Thank you Athanase for these new photographs.

We now have material that in my opinion has turned this thread into perhaps one of the most valuable threads in recent times.

Firstly, let me say this:-

WRONG WRONG WRONG:- MAISEY WAS WRONG

These new photos permit me to form a much better, and much more accurate opinion of the keris. David opined that we needed better photos, I should have listened to him, he's a pro, I'm not. I thought I could see enough to make legitimate comment from the original fotos. I was wrong.

So now I'll start again.

This is definitely an old blade, it has not been altered, added to nor detracted from in any way, however, the level of craftsmanship is somewhat less than good.

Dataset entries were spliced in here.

Relaxed structures: I4/mcm Hf2Si(001) on Pm-3m MgAg(100)

1 cell of Hf2Si(001) on 4 of MgAg(100), with [010] along [010]; the film is strained by +0.5% and +0.5% in the plane and −0.1% along its normal. The learned potential PET-MAD placed the film on the substrate, for up to three pairs of terminations. DFT then relaxed up to 6 Å on each side of the interface, with the rest of the substrate held and the rest of the film rigid, and the same atoms of each slab alone.

The interface (16 Ag, 20 Hf, 16 Mg and 10 Si atoms), relaxed in r2SCAN+rVV10:
62
Lattice="6.5716 0 0 0 6.5716 0 0 0 38.4" pbc="T T F"
Mg -0.001 0 6.848
Mg 3.285 0 6.848
Mg -0.001 3.285 6.848
Mg 3.285 3.285 6.848
Ag 1.643 1.644 8.393
Ag 4.929 1.644 8.393
Ag 1.643 4.93 8.393
Ag 4.929 4.93 8.393
Mg 0 0 10.062
Mg 3.286 0 10.062
Mg 0 3.285 10.062
Mg 3.286 3.285 10.062
Ag 1.643 1.643 11.661
Ag 4.929 1.643 11.661
Ag 1.643 4.929 11.661
Ag 4.929 4.929 11.661
Mg 0 0 13.303
Mg 3.286 0 13.303
Mg 0 3.286 13.303
Mg 3.286 3.286 13.303
Ag 1.641 1.641 14.938
Ag 4.93 4.928 14.938
Ag 4.93 1.642 14.965
Ag 1.641 4.928 14.965
Mg 6.558 0.01 16.612
Mg 0.013 3.297 16.611
Mg 3.297 3.271 16.606
Mg 3.273 6.557 16.607
Ag 4.925 1.642 17.987
Ag 1.646 4.927 17.987
Ag 1.643 1.639 18.406
Ag 4.926 4.923 18.406
Hf 3.845 0.553 20.303
Hf 6.011 2.719 20.304
Hf 2.724 3.838 20.303
Hf 0.559 6.004 20.304
Si 1.642 1.635 21.513
Si 4.927 4.922 21.513
Hf 5.955 0.609 22.782
Hf 3.901 2.662 22.781
Hf 0.614 3.894 22.782
Hf 2.668 5.948 22.781
Si 1.641 1.635 24.1
Si 4.927 4.923 24.099
Hf 3.9 0.61 25.381
Hf 5.954 2.668 25.381
Hf 2.671 3.892 25.38
Hf 0.615 5.945 25.384
Si 1.641 1.637 26.668
Si 4.926 4.921 26.67
Hf 5.95 0.612 27.972
Hf 3.903 2.658 27.975
Hf 0.616 3.899 27.972
Hf 2.663 5.946 27.975
Si 1.639 1.638 29.241
Si 4.927 4.922 29.241
Hf 3.824 0.537 30.546
Hf 0.541 6.022 30.549
Hf 6.027 2.739 30.553
Hf 2.74 3.823 30.551
Si 1.642 1.638 31.683
Si 4.926 4.926 31.681

The strained slab of I4/mcm Hf2Si(001) alone (20 Hf and 10 Si atoms), relaxed in r2SCAN+rVV10:
30
Lattice="6.5716 0 0 0 6.5716 0 0 0 25.6" pbc="T T F"
Hf 3.881 0.584 7.118
Hf 5.971 2.675 7.116
Hf 2.684 3.868 7.117
Hf 0.593 5.959 7.118
Si 1.639 1.628 8.27
Si 4.925 4.914 8.271
Hf 5.957 0.597 9.587
Hf 3.893 2.66 9.588
Hf 0.608 3.883 9.588
Hf 2.671 5.946 9.587
Si 1.638 1.628 10.909
Si 4.925 4.915 10.908
Hf 3.898 0.602 12.185
Hf 5.951 2.661 12.185
Hf 2.669 3.884 12.184
Hf 0.612 5.938 12.188
Si 1.638 1.629 13.472
Si 4.923 4.914 13.474
Hf 5.948 0.605 14.776
Hf 3.9 2.651 14.779
Hf 0.614 3.892 14.776
Hf 2.66 5.939 14.779
Si 1.636 1.631 16.045
Si 4.925 4.915 16.045
Hf 3.822 0.529 17.35
Hf 6.025 2.732 17.357
Hf 2.737 3.816 17.355
Hf 0.538 6.015 17.353
Si 1.639 1.631 18.487
Si 4.924 4.919 18.485

The interface (16 Ag, 20 Hf, 16 Mg and 10 Si atoms), relaxed in r2SCAN+rVV10:
62
Lattice="6.5716 0 0 0 6.5716 0 0 0 38.4" pbc="T T F"
Mg -0.001 0 6.626
Mg 3.285 0 6.626
Mg -0.001 3.285 6.626
Mg 3.285 3.285 6.626
Ag 1.643 1.644 8.171
Ag 4.929 1.644 8.171
Ag 1.643 4.93 8.171
Ag 4.929 4.93 8.171
Mg 0 0 9.84
Mg 3.286 0 9.84
Mg 0 3.285 9.84
Mg 3.286 3.285 9.84
Ag 1.643 1.643 11.439
Ag 4.929 1.643 11.439
Ag 1.643 4.929 11.439
Ag 4.929 4.929 11.439
Mg 0 0 13.082
Mg 3.286 0 13.082
Mg 0 3.286 13.082
Mg 3.286 3.286 13.082
Ag 5.037 1.495 14.767
Ag 1.516 1.57 14.794
Ag 5.016 5.063 14.782
Ag 1.531 5.043 14.852
Mg 3.376 3.237 16.081
Mg 3.25 0.105 16.302
Mg 6.471 3.245 16.286
Mg 0.31 6.327 17.475
Ag 4.829 1.495 18.032
Ag 1.735 2.537 18.087
Ag 3.367 4.801 18.222
Ag 5.928 3.906 18.822
Si 2.584 0.471 19.183
Hf 0.326 1.552 20.444
Hf 1.503 4.839 20.44
Hf 4.833 6.052 20.448
Hf 3.643 2.745 20.457
Si 2.579 0.506 21.674
Si 5.859 3.795 21.695
Hf 1.552 2.762 22.949
Hf 4.836 1.535 22.96
Hf 3.605 4.828 22.954
Hf 0.325 6.053 22.963
Si 2.579 0.509 24.272
Si 5.865 3.796 24.263
Hf 0.32 1.542 25.544
Hf 3.609 2.765 25.543
Hf 1.552 4.819 25.547
Hf 4.838 6.055 25.544
Si 2.581 0.509 26.812
Si 5.865 3.796 26.849
Hf 4.843 1.539 28.142
Hf 1.549 2.774 28.139
Hf 3.609 4.819 28.144
Hf 0.317 6.05 28.14
Si 2.577 0.511 29.374
Si 5.867 3.796 29.454
Hf 0.397 1.571 30.629
Hf 3.641 2.69 30.629
Hf 1.519 4.901 30.631
Hf 4.757 6.022 30.628
Si 2.58 0.515 31.841

The strained slab of I4/mcm Hf2Si(001) alone (20 Hf and 10 Si atoms), relaxed in r2SCAN+rVV10:
30
Lattice="6.5716 0 0 0 6.5716 0 0 0 25.6" pbc="T T F"
Si 2.581 0.513 6.508
Hf 0.365 1.57 7.719
Hf 3.637 2.729 7.72
Hf 1.526 4.868 7.72
Hf 4.798 6.029 7.719
Si 2.581 0.513 8.94
Si 5.867 3.799 8.878
Hf 4.837 1.546 10.196
Hf 1.548 2.769 10.196
Hf 3.615 4.83 10.196
Hf 0.326 6.051 10.196
Si 2.58 0.512 11.534
Si 5.867 3.8 11.518
Hf 0.322 1.546 12.798
Hf 3.611 2.769 12.797
Hf 1.554 4.823 12.801
Hf 4.84 6.059 12.798
Si 2.583 0.513 14.066
Si 5.867 3.8 14.103
Hf 4.845 1.544 15.397
Hf 1.55 2.778 15.394
Hf 3.611 4.823 15.398
Hf 0.318 6.054 15.395
Si 2.579 0.515 16.628
Si 5.869 3.8 16.708
Hf 0.398 1.575 17.883
Hf 3.642 2.694 17.883
Hf 1.521 4.905 17.885
Hf 4.758 6.027 17.883
Si 2.581 0.519 19.095

The interface (16 Ag, 20 Hf, 16 Mg and 10 Si atoms), relaxed in r2SCAN+rVV10:
62
Lattice="6.5716 0 0 0 6.5716 0 0 0 38.4" pbc="T T F"
Ag 1.641 1.643 6.63
Ag 4.927 1.643 6.63
Ag 1.641 4.929 6.63
Ag 4.927 4.929 6.63
Mg 3.284 3.285 8.176
Mg 6.57 3.285 8.176
Mg 3.284 6.571 8.176
Mg 6.57 6.571 8.176
Ag 1.641 1.644 9.84
Ag 4.927 1.644 9.84
Ag 1.641 4.93 9.84
Ag 4.927 4.93 9.84
Mg 0 0 11.456
Mg 3.286 0 11.456
Mg 0 3.286 11.456
Mg 3.286 3.286 11.456
Ag 1.643 1.643 13.099
Ag 4.929 1.643 13.099
Ag 1.643 4.929 13.099
Ag 4.929 4.929 13.099
Mg 0.002 0 14.743
Mg 3.287 3.284 14.743
Mg 3.286 0.001 14.778
Mg 0 3.285 14.78
Ag 4.94 1.631 16.398
Ag 1.654 1.652 16.398
Ag 1.639 4.936 16.395
Ag 4.92 4.923 16.394
Mg 3.291 3.287 17.935
Mg 0.003 6.567 17.935
Mg 3.289 0 18.184
Mg 0.004 3.285 18.182
Hf 5.516 1.065 20.543
Hf 2.231 2.221 20.543
Hf 4.362 4.351 20.541
Hf 1.075 5.505 20.542
Si 3.296 0 21.735
Si 0.01 3.285 21.736
Hf 1.041 1.031 23.005
Hf 4.327 2.254 23.005
Hf 2.264 4.317 23.005
Hf 5.55 5.54 23.005
Si 3.296 0.001 24.32
Si 0.009 3.284 24.321
Hf 5.555 1.023 25.613
Hf 2.269 2.259 25.61
Hf 4.322 4.318 25.61
Hf 1.04 5.541 25.609
Si 3.294 -0.001 26.899
Si 0.009 3.286 26.897
Hf 1.032 1.024 28.205
Hf 4.319 2.262 28.201
Hf 2.271 4.308 28.204
Hf 5.556 5.549 28.201
Si 3.296 0 29.471
Si 0.007 3.288 29.47
Hf 5.481 1.101 30.779
Hf 2.193 2.187 30.775
Hf 4.396 4.389 30.782
Hf 1.109 5.473 30.78
Si 3.295 0.004 31.91
Si 0.011 3.288 31.912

My comments in my previous post were incorrect in many respects, and this is one of the things that makes this a valuable thread:- we all need very good photographs to give any idea at all of what we are looking at. I thought I could see sufficient from the original photos : I could not.

In these new pics I can see exactly the degree of erosion that I would expect on an old blade, if we look at the erosion on the blade edges we can see that from the 4th luk to the point the edges are ragged. This tells us that the blade has been hardened from the point to the mid-point of the 4th luk, proof positive of age. Very, very few current era blades are ever hardened, and the form of erosion on this blade indicates natural erosion, not forced erosion.

The sogokan is now much more clear. It is not well done, but it is correctly done, the poyuhan was correctly sculpted, and loss of form can be put down to age.

The tikel alis:- clean, clear well formed, original.

The gandhik is very well sculpted, but at the expense of stealing material from the kembang kacang, which would have been rather slight, even when new.

The greneng is the big surprise to me:- it is correctly cut, the man who cut it knew what he was doing, but his level of knowledge was at pandai level, not mpu level. He has cut correct Mataram rondha, but has cut them poorly, and the complete greneng says less than it should. It was a major error on my part to try to read the greneng from the original pics.

Taking everything into consideration, I am inclined to give this keris as HB (yaitu Hamengkubuwana, atau Yogya).

Overall, it is a nice old keris.

I've learned a good lesson from this, and I hope we have all learned that decent photos can make a world of difference in an opinion.

ATHANASE
Re your photo difficulties.
If you have north facing windows looking out onto trees, and you are in the Northern Hemisphere --- which of course you are --- you are in an ideal situation to take very good keris or other photos.
I'm not a pro, as is David, but I have been taking keris photos for a very long time. I'm in the Southern Hemisphere and my situation is exactly similar to yours:- south facing windows looking out onto trees.
My suggestions to you would be to shoot from a tripod, use remote release, use a neutral backcloth, use bounce boards (three ply faced with aluminium foil) to throw light onto your subject. In processing you will probably always find that the image will improve by removing cyan. Sharpen. Never use a flash. To me, these are the essentials, anything else can be an extra.